Task item>
Copy every line of the entries that has the string "spin" in it.

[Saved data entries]

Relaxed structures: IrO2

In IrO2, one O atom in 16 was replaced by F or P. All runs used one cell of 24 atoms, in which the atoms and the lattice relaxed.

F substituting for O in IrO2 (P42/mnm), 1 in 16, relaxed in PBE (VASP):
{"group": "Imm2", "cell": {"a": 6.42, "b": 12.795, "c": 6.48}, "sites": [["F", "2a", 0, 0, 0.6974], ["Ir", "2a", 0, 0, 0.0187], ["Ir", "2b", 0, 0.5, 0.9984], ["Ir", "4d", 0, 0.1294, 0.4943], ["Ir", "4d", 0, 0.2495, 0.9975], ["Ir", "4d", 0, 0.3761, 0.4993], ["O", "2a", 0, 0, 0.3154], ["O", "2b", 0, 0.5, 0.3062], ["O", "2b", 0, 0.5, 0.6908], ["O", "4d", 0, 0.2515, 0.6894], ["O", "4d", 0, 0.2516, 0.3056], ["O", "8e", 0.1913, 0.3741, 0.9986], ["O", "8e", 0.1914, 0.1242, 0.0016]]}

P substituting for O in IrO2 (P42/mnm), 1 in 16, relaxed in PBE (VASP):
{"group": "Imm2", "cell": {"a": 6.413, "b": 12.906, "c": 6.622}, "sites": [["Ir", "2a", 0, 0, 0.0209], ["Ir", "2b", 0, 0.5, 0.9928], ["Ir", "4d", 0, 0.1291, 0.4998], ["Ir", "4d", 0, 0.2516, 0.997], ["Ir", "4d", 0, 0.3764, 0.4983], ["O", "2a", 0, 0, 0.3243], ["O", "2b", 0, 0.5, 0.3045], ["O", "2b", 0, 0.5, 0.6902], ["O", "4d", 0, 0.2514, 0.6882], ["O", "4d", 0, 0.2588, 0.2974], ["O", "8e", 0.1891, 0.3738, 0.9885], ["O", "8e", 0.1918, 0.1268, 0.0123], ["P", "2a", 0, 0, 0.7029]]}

---

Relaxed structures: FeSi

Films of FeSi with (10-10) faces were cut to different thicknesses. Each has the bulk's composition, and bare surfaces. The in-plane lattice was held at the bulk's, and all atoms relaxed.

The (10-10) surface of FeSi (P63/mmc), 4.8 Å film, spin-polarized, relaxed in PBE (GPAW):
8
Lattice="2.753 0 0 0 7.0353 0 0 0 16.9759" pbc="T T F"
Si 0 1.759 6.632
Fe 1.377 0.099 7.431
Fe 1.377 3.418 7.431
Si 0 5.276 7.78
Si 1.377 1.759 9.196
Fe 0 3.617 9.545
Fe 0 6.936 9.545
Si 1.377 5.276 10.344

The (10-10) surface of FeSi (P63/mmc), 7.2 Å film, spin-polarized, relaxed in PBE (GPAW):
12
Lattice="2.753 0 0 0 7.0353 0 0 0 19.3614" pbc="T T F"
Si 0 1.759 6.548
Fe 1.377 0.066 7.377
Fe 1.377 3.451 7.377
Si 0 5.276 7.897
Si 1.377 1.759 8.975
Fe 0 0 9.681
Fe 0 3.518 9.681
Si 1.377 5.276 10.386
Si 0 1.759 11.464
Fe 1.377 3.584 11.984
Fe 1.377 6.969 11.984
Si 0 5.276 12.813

Output below>
The (10-10) surface of FeSi (P63/mmc), 4.8 Å film, spin-polarized, relaxed in PBE (GPAW):
The (10-10) surface of FeSi (P63/mmc), 7.2 Å film, spin-polarized, relaxed in PBE (GPAW):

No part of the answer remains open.